1) Do I notice any “flower” moments this week? What are some situations where I am called to a deeper understanding, a widening of my heart?
As described in the talk offered by Brother Phap Hai a flower moment is one where the true nature of something is revealed. I noticed many flower moments this week. I am currently visiting my family on the east coast where I was born and raised. In the past when I’ve come home to visit it has been a little stressful trying to see as many people as possible in a short amount of time, always feeling like I’m not spending enough time with this person or that person, getting swept away by the fast paced culture here, and getting wrapped up in my stories and judgements of a myriad of things. This visit has been different. I feel much more relaxed. I’ve been practicing deeply to simply go with the flow, to release my judgements and to embrace. Embrace myself, my surroundings (whatever they are), my family and all of the energies that are floating, whizzing or rocketing around. Seeing my old stomping grounds as a beautiful and deep part of myself has helped to transform the relationship I have with this area, which up until now was quite strained.
I am called to a deeper understanding and widening of the heart when it comes to stepping out of my comfort zone. I very much enjoy seeing the transformation of a once awkward or challenging situation into a comfortable one with joy and ease.
2) Reflecting on the paramitas – which one(s) are most present for me in my practice and daily life at this time?
Inclusiveness is alive for me right now and has been in the past week. Being with situations as they are, being with people as they are. One of the great fruits of the practice is the cultivation of ease and comfort in a variety of situations. And I’ve been enjoying seeing this process unfold.
3) Take some time, just as mentioned in the podcast to reflect concretely on the interconnectedness of the paramitas and how they manifest themselves in your practice.. e.g. How is generosity a part of the mindfulness trainings, how is inclusiveness part of the trainings etc, until you have looked at all of them and their different manifestations.
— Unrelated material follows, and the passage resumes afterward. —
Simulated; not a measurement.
{"fragment": "HCl", "formula": "HCl", "face": "Ir(111)", "about": "Part of a network of reactions for the thermal atomic layer deposition of Ir on itself. The slab was cut from the crystal at rev-vdW-DF2's lattice (a = 3.859 Å), and is 11.1 Å thick, with its lowest 67% of atoms held. In rev-vdW-DF2's tests of this slab with Cl, CO and an adatom, a finer k-mesh than the energies' moved an energy of adsorption by up to 0.02 eV (1.0%), a wider cell (where the site was the same) by 0.05 eV (2.3%), and more held layers by 0.06 eV (2.9%), where the percentages are of those energies' mean size.", "method": "Plane-wave PAW DFT. rev-vdW-DF2 made the structures and vibrations, from starts that learned potentials proposed, and r²SCAN+rVV10, optB88-vdW and RPBE are single points on those structures. optB88-vdW is close kin to rev-vdW-DF2, so their agreement shows little, and RPBE has no dispersion, so it binds large fragments too weakly. A star marks what is adsorbed. Each fragment is alone in its cell on a clean face, where a film that grows is crowded and rough. Energies are electronic, with no zero-point energy unless they say so. The slab is Ir96, with its lowest 64 atoms held, in a cell of 1.03 nm² by 27.5 Å, with a dipole correction. Its k-mesh is 2×2 shifted for structures and 3×3 shifted for energies, which are extrapolated from a Gaussian smearing of 0.2 eV. Each energy had a search for lower electronic states. rev-vdW-DF2's also tested for a magnet, and the other methods have spin only where it found one. Free molecules and solids were relaxed in rev-vdW-DF2 too, in cells and meshes of their own, and each method has one cutoff for them and the slab. Atoms count as bonded within 1.22 times the sum of their covalent radii plus 0.1 Å, and hollows of different stacking aren't told apart.", "search": "The learned potential PET-MAD relaxed 32 starts, which were made by docking it at random sites. It then tried 16 changes to the lowest. Another learned potential relaxed 48 more starts. DFT relaxed 4 of the proposed structures.", "known_errors": ["Against 9 binding energies of H, O and small molecules on Ru, Rh and Ir, derived from measurements, the mean absolute error was 0.33 eV (29% of the mean size) in rev-vdW-DF2, 0.49 (43%) in r²SCAN+rVV10, 0.33 (29%) in optB88-vdW and 0.29 (25%) in RPBE. In rev-vdW-DF2, all of them were too strong. RPBE's error is mostly that of NH₃ and two alkanes, which it binds too weakly or not at all. In rev-vdW-DF2, 7 differences between them of over 0.2 eV (0.61 on average) were 25% off, and 100% had the right sign. So rev-vdW-DF2 missed our pass mark (0.2 eV and 25%, with differences under 50% off and 85% right in sign). Trends between faces are barely tested. No measured case had a halogen, a precursor or a large ligand, or was on Mo or a compound.", "A random 75 early fragments were searched again, about three times as hard and from another seed. In rev-vdW-DF2 that found a state over 0.1 eV lower (3% of a mean formation energy) in 6 of them, by at most 0.8 eV. The larger ones among them had had about 50 to 65 starts on PET-MAD, where later ones have 112."], "first_starts_that_became_something_else_on_PET-MAD": {"Cl* + H*": 18}, "adsorption_energy_eV": {"reaction": "HCl(g) → HCl*", "rev-vdW-DF2": -0.27, "r²SCAN+rVV10": -0.39, "optB88-vdW": -0.28, "RPBE": 0.22, "range": "0.61 eV, 210% of their mean size (0.12 eV without RPBE)", "signs": "differ"}, "desorption": {"about": "Whole, by detailed balance with an ideal gas, assuming that every collision sticks with no barrier, on 15 sites a nm². It may react sooner. The adsorbate's atoms vibrate harmonically on a rigid slab, with imaginary modes and those under 50 cm⁻¹ raised to that, which understates the entropy of what is loosely bound.", "°C": [200, 300, 400], "rev-vdW-DF2_zero_point_change_on_adsorbing_eV": 0.03, "free_energy_of_adsorption_at_10_Pa_eV": {"rev-vdW-DF2": [0.68, 0.86, 1.05], "r²SCAN+rVV10": [0.55, 0.74, 0.93], "optB88-vdW": [0.67, 0.86, 1.04]}, "log10_rate_constant_per_s": {"rev-vdW-DF2": [11.3, 11.7, 11.9], "r²SCAN+rVV10": [10.0, 10.6, 11.0], "optB88-vdW": [11.3, 11.6, 11.9], "range": [1.3, 1.1, 0.9]}, "unbound_at_this_structure_or_too_weakly_bound_for_a_rate_in": ["RPBE"]}, "in_rev-vdW-DF2": {"bonded": "Cl to 1 Ir", "bonds_to_the_slab_Å": {"Cl1–Ir(s)": [2.64]}, "own_bonds_Å": {"Cl1–H2": 1.31}, "bader_charge_e": 0.09, "bader_charges_e": {"Cl1": -0.21, "H2": 0.3}, "work_function_eV": {"clean": 5.75, "with_it": 5.25}, "d_band_centre_of_the_bonded_atoms_when_clean_eV": -2.13, "largest_move_of_a_slab_atom_Å": 0.05, "wavenumbers_cm-1": "52 54 74 93 355 2667", "poses_and_their_eV_above_it_on_the_structures_mesh": [["Cl to 1 Ir", 0.0], ["no bond to the slab", 0.06]], "structure_Å": "Cl1 0.00 0.00 2.69; H2 0.64 1.14 2.72; Ir(s) -0.03 -0.04 0.05"}, "run_times": ["a search for a fragment's poses with the learned potential PET-MAD (98 atoms): 288 s on 16 vCPUs (AMD EPYC).", "relaxations with a learned potential, and not DFT (98 atoms): 5 s on one shared H100.", "rev-vdW-DF2 relaxation of a slab, 5 runs (96 to 98 atoms): 58 to 420 s each on 16 vCPUs (AMD EPYC).", "rev-vdW-DF2 single point on a slab, with a search for lower electronic states, 4 runs (96 to 98 atoms): 30 to 530 s each on 16 vCPUs (AMD EPYC).", "r²SCAN+rVV10 single point on a slab, with a search for lower electronic states, 2 runs (96 to 98 atoms): 206 to 291 s each on 16 vCPUs (AMD EPYC).", "optB88-vdW single point on a slab, with a search for lower electronic states, 2 runs (96 to 98 atoms): 52 to 90 s each on 16 vCPUs (AMD EPYC).", "RPBE single point on a slab, with a search for lower electronic states, 2 runs (96 to 98 atoms): 39 to 59 s each on 16 vCPUs (AMD EPYC).", "rev-vdW-DF2 force constants of an adsorbate by finite differences in the DFT code (98 atoms): 340 s on 16 vCPUs (AMD EPYC)."]}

This is a really interesting reflection and you are going to discover many aspects to your practice and motivation that you hadn’t touched until now! Enjoy!
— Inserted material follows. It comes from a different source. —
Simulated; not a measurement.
{"formula": "Mn3O(PO4)3", "space_group": "P2_1/m", "property": "surface energy and work function", "of": {"face": "(1 0 0)", "termination": "O, with MnO2 at 0.93 Å beneath it as cut"}, "method": {"name": "r²SCAN on a slab", "program": "dft", "known_error": "In our r²SCAN tests on four faces of Fe and Ni, work functions were 0.25 to 1.0 eV too low, and Fe's mean surface energy matched measurement; other magnets' are untested."}, "notes": ["The slab was started in the crystal's magnetic order, and no other was tried at the face.", "The surface stress is rough: in our test on one face of a metal, it went from 0.8 to 1.9 N/m with the mesh and the thickness.", "The moments are sizes, for each element's outermost atoms, however deep those lie. Each is within a sphere whose radius is about 0.4 of its atom's shortest bond, so a change in that bond at the face changes the value by that alone.", "The cut isn't flat, but goes round some atoms.", "The cut breaks 6.4 Mn–O (1.90 to 2.01 Å) bonds per nm², for the two new faces together.", "The slab's atoms weren't shaken in DFT, so any distortion that orders the orbitals at the face may have been missed. In our tests with a U on six faces whose ions have a choice of orbitals, shaking lowered two surface energies, by 12 and 23%.", "The slab is bare and stoichiometric. A learned potential (PET-OMat) chose its cut and starting positions, from which r²SCAN relaxed it. A reconstruction may have been missed, and no other thickness was tried.", "The remaining notes are on the crystal's structure and ground state.", "Without a U, r²SCAN can turn an insulating oxide or halide with moments into a metal.", "r²SCAN can give a metal moments that are too large, or that the real one lacks, and can choose the wrong order."], "caution": "Some of these results are doubtful; see the notes after them.", "structure": {"cell": {"a": 7.274, "b": 6.099, "c": 10.289, "beta": 100.17}, "sites": [["Mn", "2a", 0, 0, 0], ["Mn", "2e", 0.2362, 0.25, 0.5507], ["Mn", "2e", 0.6274, 0.25, 0.8073], ["P", "2e", 0.2704, 0.25, 0.2284], ["P", "2e", 0.3034, 0.25, 0.883], ["P", "2e", 0.7846, 0.25, 0.5284], ["O", "2e", 0.0836, 0.25, 0.1171], ["O", "2e", 0.2092, 0.25, 0.3605], ["O", "2e", 0.3508, 0.25, 0.7407], ["O", "2e", 0.507, 0.25, 0.957], ["O", "2e", 0.655, 0.25, 0.6321], ["O", "2e", 0.8721, 0.25, 0.9037], ["O", "2e", 0.9871, 0.25, 0.5972], ["O", "4f", 0.1955, 0.0436, 0.9084], ["O", "4f", 0.2674, 0.5507, 0.5618], ["O", "4f", 0.3798, 0.0526, 0.1958]], "relaxed_in": "r²SCAN", "starting_structure": "a calculated one from the Materials Project", "slab": {"atoms": 152, "thickness_A": 14.3, "surface_cell": {"a": 6.1, "b": 20.58, "gamma": 90.0}}}, "values": {"surface_energy_J_per_m2": 0.5, "work_function_eV": null, "tensile_surface_stress_averaged_over_directions_N_per_m": 0.8, "outer_atoms_move_out_from_slab_middle_A": {"O": -0.02}, "moment_within_spheres_of_topmost_atoms_μB": {"Mn": 3.09}, "their_moment_within_spheres_in_the_crystal_μB": {"Mn": 2.5}}, "ground_state": {"method": "r²SCAN", "program": "dft", "energy_above_hull_meV_per_atom": 57, "magnetic_order": "antiferromagnetic", "kind_of_order_is_decided_in_this_method": false}, "notes_on_the_results": {"notes": ["The crystal has next to no gap, but the slab has one of 0.40 eV, and its Fermi level is taken at the middle of that. So its levels are unreliable, and aren't given as values.", "In r²SCAN+U (U = 1.7 eV on Mn) the crystal is a metal. Here it's relaxed and cut without the U, which our slabs keep only for closed shells, or for magnets with a clear gap. The slab's d or f electrons may still have settled in other orbitals than the crystal's, which isn't checked directly.", "The remaining notes are on the crystal's structure and ground state.", "The magnetic order is undecided, since the lowest states are too close to rank with confidence."]}, "run_times": {"this_property": ["The learned potential PET-OMat, first guess at the structure, which DFT may not use (76 atoms): 22 s on 4 vCPUs (AMD EPYC).", "The learned potential PET-OMat, screening and relaxations of candidate slabs, 5 runs: from 11 s (at most 96 atoms) to 25 min (at most 192 atoms, 6 faces) on 16 vCPUs, summing to 41 min.", "r²SCAN relaxation in a fixed cell, 4 runs (spin-polarised, cell with vacuum): from 6.7 min (76 atoms, 30 k-points, 8 steps) to 42 min (152 atoms, 12 k-points, 9 steps) on 16 vCPUs (Intel Xeon), summing to 87 min.", "r²SCAN single point, 7 runs (spin-polarised): from 3.0 min (76 atoms, 270 k-points) to 24 min (152 atoms, 27 k-points, cell with vacuum) on 16 vCPUs, summing to 60 min.", "r²SCAN single point with band energies (152 atoms, 27 k-points, bands at 10 k-points, spin-polarised, cell with vacuum): 15 min on 16 vCPUs (Intel Xeon).", "Together these used 54 vCPU-hours.", "These runs were for 4 cuts of its faces together."]}}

4) What does compassion mean to me? How does compassion manifest in my life?
Compassion is how I relate to others in a way that expresses my care, understanding and support. I practice to stay in touch with both the joys and suffering that exist, to look at things deeply and keep an open mind. Compassion is cultivated through my mindfulness and meditation practice and manifests through my relationships to both myself and my surroundings.
5) In the Discourse on the Eight Realizations of Great Beings, what does “to suffer with all beings” mean to me?
To me this means to stay in touch with suffering, to not turn away from it. It means to practice looking deeply to see the causes and conditions of suffering and to embrace it fully as a part of life. It also means to offer support and care to those who suffer, to help show them how to transform their suffering to become light and free and joyful.
Create space and time this week for walking meditation. Space set aside, and also a natural practice of embodied walking as you move through your day. Notice times and spaces where you feel relaxed and unhurried, and situations where you feel rushed and “pressed.”